- its the first day of school and i’m feeling all wrong. i feel like my soul was trapped in melancholic solitude. i was kinda spaced out and lost. i was not wrong on my vision about myself sitting alone while the rest of the world is chatting with their seatmates. i feel like i suddenly don’t belong. this is not me! i am not a loner! being alone never felt this bad..
- i just want my super friends back!
- what was more disheartening is that there would be a group activity in one of our classes and we have the option to group ourselves with our "best friends" as what the teacher had directed. i feel like screaming that "i have no best friend here!!" at that moment! i am not very comfortable with my new section to be honest.
- i just need my super friends back!
- i feel like a part of my being was stripped off of me. i know i’m just being a drama queen here but i have to release all these tensions or else its gonna be worse. i just can’t get over of the thought that we’re not classmates anymore but i understand that i have to do it soon. i have to be happy and comfortable just the way it is even if its going to be hard. i have to unleash the semi-social butterfly in me though its going to be a little tough.
- this is the first time that i don’t feel like its the first day of school. i did not care that it was the first day. i did not feel like i had a break in the first place so i did not feel any difference since i spent my break on on-call duties. hehe.

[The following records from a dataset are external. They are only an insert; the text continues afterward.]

AsCu2SSeTe (Pnma); ML-r2SCAN meta-GGA; static dielectric constant κ: 15.9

formula & symmetry & theory & visible transmittance T_vis at a film thickness of 10 nm [%] \\
\hline
Yb3Dy2Fe7Co18Sb3 & F-43m & ML-DFT (r2SCAN) & 20.3 \\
Estimates, from a fitted model

Columns: ML-estimated unit-cell parameter a [nm]; ML-estimated melting temperature [K]; ML-estimated Youngs modulus [GPa]
Rh2MnSn0.7Sb0.3 [Fm-3m] 0.646 1578 160
Pr2BO2 [I4/mmm] 0.4488 2093 150
Ti0.08Ge0.92O2 [P42/mnm] 0.4465 1572 350
Ru0.7Au0.3 [P63/mmc] 0.3034 1782 280
Gd0.9Tb0.1Rh2 [Fd-3m] 0.776 1824 150
CeGeTl [I41md] 0.4503 1397 90
Sr2Te7Sb2 [Fd-3m] 0.963 944 38
KLa0.05Eu0.95O2 [R-3m] 0.3745 1900 100
Co3Pb2S2 [R-3m] 0.5368 1087 100
Gd10Ga3Ru [P63/mmc] 0.894 1296 69
YPdMg [P-62m] 0.756 1271 59
PrAlAg2 [Fm-3m] 0.706 1252 56
W2Sb [Fd-3m] 0.5862 2004 200
Mn2STl [I-4m2] 0.3991 1201 65
Na10Sn3P6 [P42/mnm] 0.796 952 42
MnNaCr3S6 [P31c] 0.773 1542 80
SrSe3 [P-421m] 0.725 1062 54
The (10-10) surface of SrPtAs in P63/mmc was studied in ML-r2SCAN, where its workfunction equals 3.96 eV.
A (103) slab of B₂Co₂Li in I4/mmm, tetragonal was studied in ML-r2SCAN, where its workfunction equals 4.28 eV.
A (421̄) slab of B₂Fe₅ in C2/c, monoclinic was studied in ML-r²SCAN+rVV10, where its workfunction equals 4.52 eV.
The (100) surface of WPd2Pt3 in P2/m was studied in ML-r2SCAN, where its workfunction equals 5.16 eV.
Within ML-r2SCAN, a (130) slab of AlNi₂Tb₂ in Cmmm, orthorhombic is found to have a workfunction of 3.50 eV.
Within ML-r2SCAN, a (100) slab of LaNi₃Pt₂ in Cmmm, orthorhombic is found to have a workfunction of 4.01 eV.
A (312) slab of Mo₅N₉Ta in Cm, monoclinic was studied in ML-r2SCAN, where its workfunction equals 4.61 eV.
A (001) slab of GeTa₂ in Pnma, orthorhombic was studied in ML-r2SCAN, where its workfunction equals 4.40 eV.
Within ML-r2SCAN, a (201) slab of Hf₅In₆Zr in Cmmm, orthorhombic is found to have a workfunction of 4.18 eV.
Within ML-r2SCAN, a (001) slab of Fe₃Ga₂In₃Ru₂ in Pnma, orthorhombic is found to have a workfunction of 4.31 eV.
Within ML-r2SCAN, a (011̄2) slab of C₄Nb₃V in P3̄m1, trigonal is found to have a workfunction of 3.85 eV.
A (130) slab of CoPt₂ in Immm, orthorhombic was studied in ML-r2SCAN, where its workfunction equals 5.18 eV.
A (100) slab of skutterudite As₃Rh was studied in ML-r2SCAN, where its workfunction equals 5.07 eV.
Within ML-r2SCAN, a (101̄2) slab of AsSbSc₂ in P6₃/mmc, hexagonal is found to have a workfunction of 3.28 eV.
A (202̄1) slab of AlMgY in P6̄2m, hexagonal was studied in ML-PBEsol, where its workfunction equals 3.69 eV.
Within ML-r2SCAN, a (011̄8) slab of B₂₁Co₃Cu₇Hf₂Sr₇ in R3̄m, rhombohedral is found to have a workfunction of 3.17 eV.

compound; symmetry; functional; remark; result
CsNb15Co3C9Se8; Immm; ML-PBEsol; -; shear modulus 41.6 GPa
a-Y6Se41Te53; -; ML-r²SCAN+rVV10; a learned potential made the glass; density 5.24 g/cm³
NbVNi(0 1 0); Imma; ML-r2SCAN; -; work function 4.17 eV
a-Ge15S60Se18Te7; -; ML-r²SCAN with HSE06's shift; "a learned potential made the glass; this method failed a lab check"; estimated Tauc gap 1.83 eV
interface of ZnSeTe (Te content 93.75%) with GaSb on a (110) ZnSe0.0625Te0.9375 substrate; -; ML-HSE06+SOC; this method failed a lab check; electron barrier from the first layer into the second -0.43 eV
R-3m La2GeI2(0001) on P-4m2 AlInP2(100) [zincblende (110)]; -; ML-r²SCAN+rVV10 with HSE06 band edges; -; valence offset (film less substrate) 0.47 eV
amorphous 68.4GeO2–31.6Na2O (mol%); -; ML-r2SCAN; a learned potential made the glass; static dielectric constant 7.8
bilayer MnI2; -; ML-r²SCAN+rVV10; this method failed a lab check; work of separation 0.198 J/m²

Predictions of a model fitted to DFT for real and hypothetical materials.

[ML-HSE06] Be₅In₅Ag₅Te₉Se₆ (P1̄): estimated electronic band gap = 1.6 eV
[ML-r2SCAN] Ca₄ZnGaNi₂Pd₂ (Imm2): G-modulus = 27 GPa
[ML-r2SCAN+U] CrMo₂O₉ (101̄0) surface (P6₃/m): VBM depth below vacuum = 8.8 eV
[ML-r2SCAN] Ba₂ScPd₇P₃ (I4̄m2): ωp = 2.9 eV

# ML estimates

| Formula | Symmetry | Theory | Estimated onset above band gap [eV] |
|---|---|---|---|
| Sc2SiGeO7 | P1 | ML-r²SCAN shifted to the HSE06 gap | 0.15 |
| Na2SbInBr6 | R3 | ML-r²SCAN shifted to the HSE06 gap+SOC | 0.04 |
| NaCl2F7 | Pbcn | ML-r²SCAN shifted to the HSE06 gap | 0.14 |
| KCdBr2F | P21/c | ML-r²SCAN+rVV10 shifted to the HSE06 gap | 0.15 |
| ZnCsH | Cmmm | ML-r²SCAN+rVV10 shifted to the HSE06 gap | 0.14 |
| P10H10V | P21/c | ML-r²SCAN+rVV10 shifted to the HSE06 gap | 0.15 |
| Cs4MgSb2PbF18 | Fm-3m | ML-r²SCAN shifted to the HSE06 gap+SOC | 0.42 |
| C4H5CdClN2S3 | P21/c | ML-r²SCAN+rVV10 shifted to the HSE06 gap | 0.07 |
Properties predicted by machine learning

When Pd5PtAs (P4/mmm) is calculated with ML-r²SCAN, the estimated VBM–CBM gap is 0.00 eV.
When interstitial H in Ag2InGaS4 (I-4) is calculated with ML-HSE06 (remark: further charges may be stable), the (0/1-) defect level above the top of the valence band is 1.79 eV.
When the (011) surface of V3CrMn (Cmcm) is calculated with ML-r²SCAN, the electron work function is 3.83 eV.
We ran ML-RPBE on a (011̄4)-oriented TaMoGaC surface (P3̄m1) and found that its E_ads(H) from RPBE is -0.54 eV.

ML estimates (not calculations).

| Formula | Space group | Method | Static dielectric constant |
|---|---|---|---|
| Ge3Na2O8Zn | P21, no. 4 | ML-HSE06 | 6.9 |
| NiO4SiSr | Pn-3m, no. 224 | ML-r2SCAN | 11.3 |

- speaking of which, all the while i thought i had already completed my scrubs. this morning, i was informed that my last case which is supposed to be a minor operation is now considered a major one. shucks and smuckers! what a bummer! i have to get another one. the question is, when? since i really don’t want to do it on weekdays which is our lecture days and on weekends, its our board review time..tsk,tsk..pity me.
- i know everything will be fine soon..i just know..and i still, just want to be with my friends. i am now sipping a cup of coffee which also reminds me of my coffee buddies–them!